**Work task:**
In the notes on an AI scenario, what does the writer say "outer loop" refers to?

**Text shown:**

▽

Could the weights be stolen by distillation, etc., by parties other than the MSS? Would any such parties be liable to purposefully or accidentally leak it to other parties?
Could the US government just decide not to give a dividend? Is there some other use it would rather put the money to? Could it, if it wanted to? Would the public trust blind-verified sousveillance?
If the dangers of AI persuasion are countered by having your own AI, this seems to only move the battlefield up one layer—now AIs are trying to persuade other AIs. Do we know if the asymmetries favor defense here?
Is a basin of sanity a coherent or evidenced concept? I know that in the rationalist sphere we like to think we’ve gotten the path to sanity down, but, is it guaranteed that we’re right about that, or that it is memetically dominant, or that the AIs people use will guide them to it? To put it differently—would, for instance, a far leftist or rightist agree with you on what “sanity” means?
Does humanity actually know how to keep a promise and uphold a contract over the lightcone, or at least long enough for aligned ASI to enshrine it?
Incentivizing safety research: outer loop alignment failure? (Sorry, I can’t remember what this one means. Outer loop refers to the human decision making process, I’m pretty sure.)
Handoff assumes that we really truly have solved alignment once and for all. But, are we sure there are no Old Ones lurking in the unknown unknowns, no black swans to ambush us, etc., with the full might of a decade of humanity and vaguely trustworthy AI bent to the task? (I imagine the answer is simply “that’s the best we can do.”)
Insider: Wasn’t the kludge result from last December? I notice more broadly that a few concepts that are established in current safety discourse get brought up several years later as seemingly-new discoveries. I get that you can’t model discoveries we haven’t made, but swapping in ones we know of already feels a tiny bit off.
Insider: It’s depicted that the AI can be taught defensive-only cybersecurity with enough data filtering. But is it actually theoretically possible to have something that can do cyberdefense without cyberoffense? Or at least so differentially so, that defense is dominant in all attack theories?
How do you stop an AI from reasoning further than a few weeks?
Insider: is “one deduction from the frontier” actually safe?
“Adversarially robust neuralese”—does this make sense? Can it be assumed to be real?
The handoff is quite fast and centralized. If everything is so nice and tidy in 2038, are we still in such a precarious state that the deal could still break at any time, and a fast handoff is warranted?
Some further notes from after reading:
Is a “Long Reflection” best described (and dismissed) as a “Long Memetic War”?
What’s going on with mass surveillance in this scenario?
The scenario seems to assume verifiability is the only way forward for capabilities.
What’s been happening with cybersecurity by the time of the pause?
Generally, can this scenario be described as aligned to humanity? It seems like a lot gets gradually handed off to the AIs that I’m not sure I’d be fine with handing off on reflection. Did disempowerment already happen in 2031?
The scenario sort of feels like a bargain with the accelerationists.

△

**Entries supplied:**
▽

According to r²SCAN, TiMnAl2 [P4/mmm] has a computed bandgap energy of 0.0 eV. At the HSE06 level, a (110)-oriented O4PtSn surface [I41md] (11.6 Å thin film) shows a computed bandgap energy of 1.8 eV.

Crystal  Symmetry  Case  Functional  Result
GeSb2Te4  R3m  atomically thin sheet, 1L  rev-vdW-DF2  mean distance to the closest neighbouring atom 2.981 angstrom; vertical distance between the top and bottom atoms 11.14 angstrom; unit cell dimension a 4.236 angstrom
InGaS2  R3m  atomically thin sheet, 4L  PBE+D3(BJ)  mean distance to the closest neighbouring atom 2.446 angstrom; vertical distance between the top and bottom atoms 28.61 angstrom; average interlayer distance d 7.890 angstrom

Calculated properties

1. HfMgO<sub>3</sub> in R3c, No. 161: r²SCAN hole Fröhlich polaron binding energy 403 meV, Fröhlich binding energy for electrons 186 meV
2. In<sub>2</sub>Li<sub>2</sub>SiS<sub>6</sub> in Cc, No. 9: r²SCAN hole Fröhlich polaron binding energy 79 meV, Fröhlich binding energy for electrons 47 meV
3. Ga<sub>8</sub>SbAs<sub>7</sub> in F-43m, No. 216: r²SCAN hole Fröhlich polaron binding energy 4 meV, Fröhlich binding energy for electrons 2 meV
4. RhSbSe in P213: r²SCAN hole Fröhlich polaron binding energy 4 meV, Fröhlich binding energy for electrons 10 meV
5. scheelite ZrGeO<sub>4</sub>: r²SCAN hole Fröhlich polaron binding energy 318 meV, Fröhlich binding energy for electrons 186 meV
6. CdTe in P6422: r²SCAN hole Fröhlich polaron binding energy 11 meV, Fröhlich binding energy for electrons 5 meV
7. orthorhombic Ba2SiO4 in Pnma: r²SCAN hole Fröhlich polaron binding energy 420 meV, Fröhlich binding energy for electrons 162 meV
8. GeSi<sub>3</sub>O<sub>8</sub> in P3<sub>2</sub>21, No. 154: r²SCAN hole Fröhlich polaron binding energy 820 meV, Fröhlich binding energy for electrons 166 meV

Calculated properties

PBE0-D3(BJ) gives the gas-phase reaction BiH2(OSiMe3) → BiH2 + OSiMe3 a Bi-O distance to the leaving ligand in the reactant of 2.057 Å, a total Wiberg-Mayer bond order to the leaving ligand of 0.74, a relaxed force constant of the bond that breaks of 276 N/m, a Bader charge on the leaving ligand in the reactant of -0.62 e and an electronic dissociation energy to unrelaxed fragments of 307 kJ/mol.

△

**Answer:**
The human decision making process.